Metadata-Version: 2.1
Name: dagstd
Version: 0.1.3
Summary: Dagstd
Home-page: UNKNOWN
Author: Isaac Harris-Holt
Author-email: isaac@harris-holt.com
License: GNU GPLv3
Keywords: dagster,data processing
Platform: UNKNOWN
Classifier: Intended Audience :: Developers
Classifier: Programming Language :: Python :: 3
Classifier: Operating System :: MacOS :: MacOS X
Classifier: Operating System :: Microsoft :: Windows
Requires-Python: >=3.8
Description-Content-Type: text/x-rst
License-File: LICENSE

Dagstd
======

Dagstd is a Python package containing a set of helper modules for use with
the `Dagster <https://dagster.io>`_ data orchestration tool.

Dagster is a great tool, but there are occasions where you just need to pass in
a simple integer or string as input to a Dagster op, but in Dagster, inputs to
ops can only be outputs of other ops. This results in a lot of boilerplate
functions being written that just return a formatted string or even just an
integer. This is why Dagstd was created.

Features
--------

- Simple ops for common numbers
- Constant value ops
- Helper ops for mathematical and string operations
- Ops for retrieving environment variables
- Sphinx autodoc support for Dagster ops

Usage
-----

Here's an example of a pure-Dagster graph that downloads a daily zip file and
extracts a known file name. Note: the ``download_large_file`` op has been
omitted for brevity.

.. code-block:: python

    import zipfile

    from datetime import datetime

    from dagster import op, job


    @op
    def get_todays_date() -> str:
        return datetime.today().strftime()


    @op
    def five() -> int:
        return 5


    @op
    def get_download_file_url(date: str) -> str:
        return f'https://example.com/{date}.csv'


    @op
    def get_nth_file_name(n: int) -> str:
        return f'file_{n:02}.txt'


    @op
    def extract_file_from_zip(context, zip_path: str, file_name: str) -> str:
        with zipfile.ZipFile(zip_path) as zip_file:
            with(f'/tmp/{file_name}', 'wb') as f:
                f.write(zip_file.read(file_name))
            context.log.info(f'Extracted {file_name} from {zip_path}')
            return f'/tmp/{file_name}'


    @job
    def process_data():
        date = get_todays_date()
        url = get_download_file_url(date)
        zip_path = download_large_file(url)

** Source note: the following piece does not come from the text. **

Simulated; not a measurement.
{"film": "amorphous Ga–Zn oxide (Ga:Zn = 2:1)", "defect": "two H in an oxygen vacancy", "method": "Plane-wave PAW DFT in VASP 6.6.1, with the potentials In_d, Ga_d_GW, Zn, O and H, at 450 eV, in a periodic amorphous cell of about 72 metal atoms, made self-consistent at the one k-point (¼, ¼, ¼). Each run begins with a rough one in PBEsol, which in a charged cell gives a BRMIX warning, as it starts from neutral atoms. Every run is a single point at a structure that r²SCAN relaxed in our DFT code, in a cell that a learned potential had quenched. A defect's structure is a minimum from a search about one site. It needn't be the lowest there, nor its charge the stable one. The cell has one defect for about 100 O, and a uniform background cancels any charge. Its O are matched to the perfect film's by the least movement, which also names any vacant site, and a distance from the defect is from the nearest of that site and its H. r²SCAN and LAK are meta-GGAs, and HSE06 is a screened hybrid. A shift is a core electron's binding energy, as XPS sees it, less its element's mean in the perfect cell. An initial-state shift has no hole, and is that of the depth of r²SCAN's 1s level, for the metals too. A shift with the hole comes from the cost in total energy of taking an electron from one atom's O 1s, In 3d, Ga 2p or Zn 2p shell and out of the cell, while the valence electrons relax, without spin, and the atoms and the other core electrons are held. That cost less the 1s level's depth is set against its mean over eight O, or two atoms of that metal, drawn at random from the perfect cell, and the difference is added to the initial-state shift. A defect's cell is aligned with the perfect one on the levels of the half of the atoms that lie furthest from the defect. The atoms described are any hydroxyl's O, the nearest metal to any H on metal and, where electrons are trapped, the nearby metal or pair of metals whose spheres gain most s electrons in r²SCAN. Beside an H, those must also match the metals that hold the electrons in our DFT code. In a few per cent of traps, the second metal so chosen holds little of them. If that leaves no O or no metal, the most changed one is added, which is that within 4 Å whose 1s level the defect moves most, up or down. In, Ga and Zn count as bonded to O within 2.65, 2.35 and 2.5 Å, and to H within 2.45, 2.2 and 2.25, and H to O within 1.3.", "film's_making": "The film is modelled by 8 cubic, periodic and stoichiometric cells of 168 atoms, with no surface and no hydrogen of their own. A learned potential cooled each from a melt, at 10 K/ps from 1,900 to 700 K, at no pressure. r²SCAN relaxed the cells to zero pressure, though a cube keeps a shear stress of about 1 GPa, and aged them: it put a vacancy (neutral, and +2) or a proton at each O, or a hydride beside each metal atom, relaxed, undid that and relaxed again, and kept any form that was over 0.04 eV lower with no O–O or metal–metal bond. A wider search can still find lower ones. A sputtered or ALD film isn't made so, and its structure may differ.", "known_errors": "An initial-state shift can have the wrong sign beside a defect: in our first 450 or so defects, r²SCAN's hole added 0.4 to 1.0 eV at a hydroxyl, and took 0.3 to 1.0 eV from a metal with trapped electrons, 0.2 ± 0.1 from a hydride's metal and 0.1 ± 0.2 from an O beside a vacancy. Beside a charged defect that was alone, with no free carriers, the shifts would be roughly 0.2 eV higher for each positive charge and lower for each negative one, which can be 100% of them, and that isn't added. The few drawn atoms leave the zero of the shifts with a hole unsure by about 0.04 eV, or 8% of a shift of 0.5 eV. In five defects' cells, a cutoff of 600 eV or four k-points moved r²SCAN's shifts by at most 0.01 eV, or 2% of their mean size. Between gases, such shifts were within about 5% of those of PySCF with all electrons, though each metal had only two or three gases. No larger cell was tried, and no second code has repeated a film.", "lab_check": "Against hydroxyls' measured O 1s shifts in eight crystalline hydroxides and oxyhydroxides, r²SCAN's were 13% (0.15 eV) off on average, mostly too small, which passes our bar of 25%. LAK's were 11% off, and HSE06's 12%. In amorphous InGaZnO₄, ZnGa₂O₄ and ZnAl₂O₄, seven separations of O 1s from a metal's line, less the same in that metal's own oxide, were 78% (0.19 eV) off in r²SCAN, which misses that bar, though the sources themselves scatter by about 0.3 eV. The shifts of metal–metal bonds in GaSe and InSe had the right sign and were 33% too small, but are too few for a test. No shift at a vacancy or a hydride was checked.", "series": "XPS shifts: pairs of H in oxygen vacancies in amorphous Ga–Zn oxide (Ga:Zn = 2:1)", "cell": {"name": "cell 1, site 114", "atoms_with_no_defect": "Ga48 Zn24 O96", "side_Å": 12.83, "film's_density_g/cm³": 5.08}, "charge": "+2", "hydrogen_is": "one H on metal and a hydroxyl", "metals_about_the_vacant_site_in_the_perfect_film": "Ga3", "atoms_within_4_Å_of_the_defect_or_described_below,_by_their_numbers_in_this_cell,_xyz_in_Å": "the vacant site: 0.32 0.02 -0.29; H 167: 0.00 0.00 0.00; H 168: -1.62 0.67 -2.52; O 109: -0.95 1.37 -2.58; Ga 45: 0.04 1.52 -0.83; Ga 20: -1.19 -1.32 0.03; O 159: 1.47 0.73 -1.89; Ga 33: 0.61 0.85 -3.55; O 147: -1.38 -1.67 -1.77; O 151: -3.80 -0.48 -2.89; O 139: -2.26 -0.28 1.19; O 84: -1.55 2.06 0.00; Ga 32: 2.69 -0.58 -1.40; O 165: -3.34 2.75 -2.59; Ga 35: -2.76 2.49 -4.34; O 86: -0.35 -2.65 0.96; O 161: 0.32 -0.85 -4.20; Ga 30: -1.91 1.48 1.76; Ga 4: -2.96 -2.09 -2.72; O 136: 1.92 -2.22 -1.70; Ga 37: -2.73 3.13 -0.91; O 73: -2.83 1.04 -5.41; O 133: 3.30 -0.77 0.39; O 149: 0.87 3.16 -0.54; Zn 58: 0.22 -2.33 -2.73; O 112: -0.50 2.23 2.69; O 145: 1.06 2.29 -4.54; O 117: -1.51 3.80 -4.79", "about_this_form": ["The perfect film here is a lower form of the cell, to which the search for this defect led, though the drawn atoms are the first form's.", "The film doesn't go back once this defect is undone, so its changes include a lasting rearrangement."], "atoms": [{"line": "O 1s of atom 109", "is": "a hydroxyl's O", "neighbours_(and_how_many_O_each_metal_has)": "Ga at 1.91 Å (4 O), Ga at 2.02 Å (4 O); H at 0.975 Å", "from_the_defect_Å": 0.97, "in_the_perfect_film": "Ga at 1.87 Å (4 O), Ga at 1.87 Å (4 O), Ga at 1.89 Å (4 O)", "moved_from_there_Å": 0.45, "initial-state_shift_in_r²SCAN_eV": 1.08, "of_which_the_change_from_the_perfect_film_eV": 0.46, "shift_with_the_hole_eV": {"r²SCAN": 1.76, "LAK": 1.87, "HSE06": 1.8}}, {"line": "Ga 2p of atom 45", "is": "the nearest metal to an H on metal", "neighbours": "O at 1.86, 1.88, 1.95 and 2.02 Å; H at 1.74 Å; nearest metal Ga at 2.86 Å", "from_the_defect_Å": 1.63, "in_the_perfect_film": "O at 1.82, 1.83, 1.87 and 1.87 Å; nearest metal Ga at 3.06 Å", "moved_from_there_Å": 0.28, "initial-state_shift_in_r²SCAN_eV": 0.61, "of_which_the_change_from_the_perfect_film_eV": 0.18, "shift_with_the_hole_eV": {"r²SCAN": 0.45, "LAK": 0.49, "HSE06": 0.5}}], "other_atoms_within_4_Å": {"columns": "the atom (and its neighbours), its distance from the defect in Å, its initial-state shift in r²SCAN, and the change in that from the perfect film, in eV", "rows": ["Ga 20 (4 O and 1 H, was 4 O) 1.78 0.53 0.26", "O 159 (Ga3) 2.10 0.46 -0.27", "Ga 33 (4 O) 2.46 0.32 0.12", "O 147 (Ga2Zn) 2.47 0.34 0.14", "O 151 (Ga2, was Ga2Zn) 2.49 -0.48 -0.02", "O 139 (Ga3) 2.57 0.53 0.25", "O 84 (Ga3) 2.58 0.18 0.06", "Ga 32 (4 O) 2.69 0.38 -0.27", "O 165 (Ga2Zn) 2.70 0.21 0.09", "Ga 35 (4 O) 2.82 0.33 0.06", "O 86 (Ga3) 2.84 -0.01 0.07", "O 161 (Ga2Zn) 2.98 0.47 0.05", "Ga 30 (4 O, was 5 O) 2.99 0.09 0.05", "Ga 4 (4 O) 3.07 -0.12 -0.11", "O 136 (Ga2Zn) 3.10 0.24 -0.12", "Ga 37 (4 O) 3.14 0.12 0.16", "O 73 (Ga2Zn) 3.16 -0.16 -0.33", "O 133 (Ga3) 3.16 0.75 -0.20", "O 149 (Ga2Zn) 3.20 0.22 -0.15", "Zn 58 (4 O) 3.39 0.33 -0.08", "O 112 (Ga2Zn) 3.53 -0.33 0.20", "O 145 (GaZn2) 3.73 0.03 0.22", "O 117 (GaZn3) 3.87 0.35 0.00"]}, "initial-state_shifts_in_r²SCAN_of_the_cell's_94_O_other_than_a_hydroxyl's": {"mean_change_from_the_perfect_film_of_the_15_within_4_Å_eV": 0.0, "greatest_eV": {"here": 1.07, "at_the_same_sites_in_the_perfect_film": 0.95}, "number_over_+0.8_eV": {"here": 2, "at_the_same_sites_in_the_perfect_film": 1}}, "rough_addition_to_the_shifts_beside_the_defect_if_it_were_alone,_with_no_background_or_free_carriers,_as_a_point_charge_in_the_film's_calculated_static_permittivity_eV": 0.51, "mean_seconds_for_one_hole_on_16_vCPUs,_with_the_last_two_starting_from_r²SCAN's_orbitals": {"the start in PBEsol": 214, "r²SCAN": 247, "LAK": 294, "HSE06": 2574}, "run_times": ["r²SCAN ground state, with core levels and field gradients, in VASP, 2 runs (168 to 169 atoms): 530 to 591 s each on 16 vCPUs (AMD EPYC).", "single points with a core hole in r²SCAN, then LAK, then HSE06, in VASP, 2 runs (169 atoms): 2,603 to 4,057 s each on 16 vCPUs (AMD EPYC).", "LAK ground state, with core levels and field gradients, in VASP (169 atoms): 420 s on 16 vCPUs (AMD EPYC).", "HSE06 ground state, with core levels and field gradients, in VASP (169 atoms): 2,889 s on 16 vCPUs (AMD EPYC)."]}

        file_name = get_nth_file_name(five())
        file_path = extract_file_from_zip(zip_path, file_name)



And here's the same graph, but with Dagstd ops.

.. code-block:: python

    import zipfile

    from datetime import datetime

    from dagster import op, job
    from dagstd.constants import Constant, Five
    from dagstd.operations import fmt


    @op
    def get_todays_date_string() -> str:
        return datetime.today().strftime("%Y-%m-%d")


    @op
    def extract_file_from_zip(context, zip_path: str, file_name: str) -> str:
        with zipfile.ZipFile(zip_path) as zip_file:
            with(f'/tmp/{file_name}', 'wb') as f:
                f.write(zip_file.read(file_name))
            context.log.info(f'Extracted {file_name} from {zip_path}')
            return f'/tmp/{file_name}'


    @job
    def process_data():
        date = get_todays_date_string()
        url = fmt(Constant('https://example.com/{}.csv'), [date])
        zip_path = download_large_file(url)

        file_name = fmt(Constant('file_{}.txt'), [Five()])
        file_path = extract_file_from_zip(zip_path, file_name)

This was just a small example, but it serves to show how much boilerplate can
be avoided when using Dagstd.

Sphinx Autodoc Plugin
---------------------

Dagstd includes a Sphinx autodoc plugin that can be used to generate
documentation for Dagster ops. To use the autodoc plugin, add the following
to your ``conf.py`` file:

    .. code-block:: python

        extensions = [
            ...
            'dagstd.sphinx.parser',
        ]

By default, this will prefix all op documentation with ``(op)``. To change
this, add the following to your ``conf.py`` file:

    .. code-block:: python

        dagstd_op_prefix = 'My Op'

Documentation
-------------

Documentation can be found at
https://dagstd.readthedocs.io/en/latest/readme.html.

Installation
------------

Install Dagstd with pip:

.. code-block:: bash

    pip install dagstd

Dependencies
------------

- `dagster >= 0.14.17 <https://pypi.org/project/dagster/>`_

Contribute
----------

I'm always looking for more ideas to add to Dagstd. If you have an idea, please
open an issue or pull request, or message me on GitHub.

- Issue Tracker: https://github.com/isaacharrisholt/dagstd/issues
- Source Code: https://github.com/isaacharrisholt/dagstd

Support
-------

If you are having issues, please let me know.

License
-------

The project is licensed under the GNU GPLv3 license.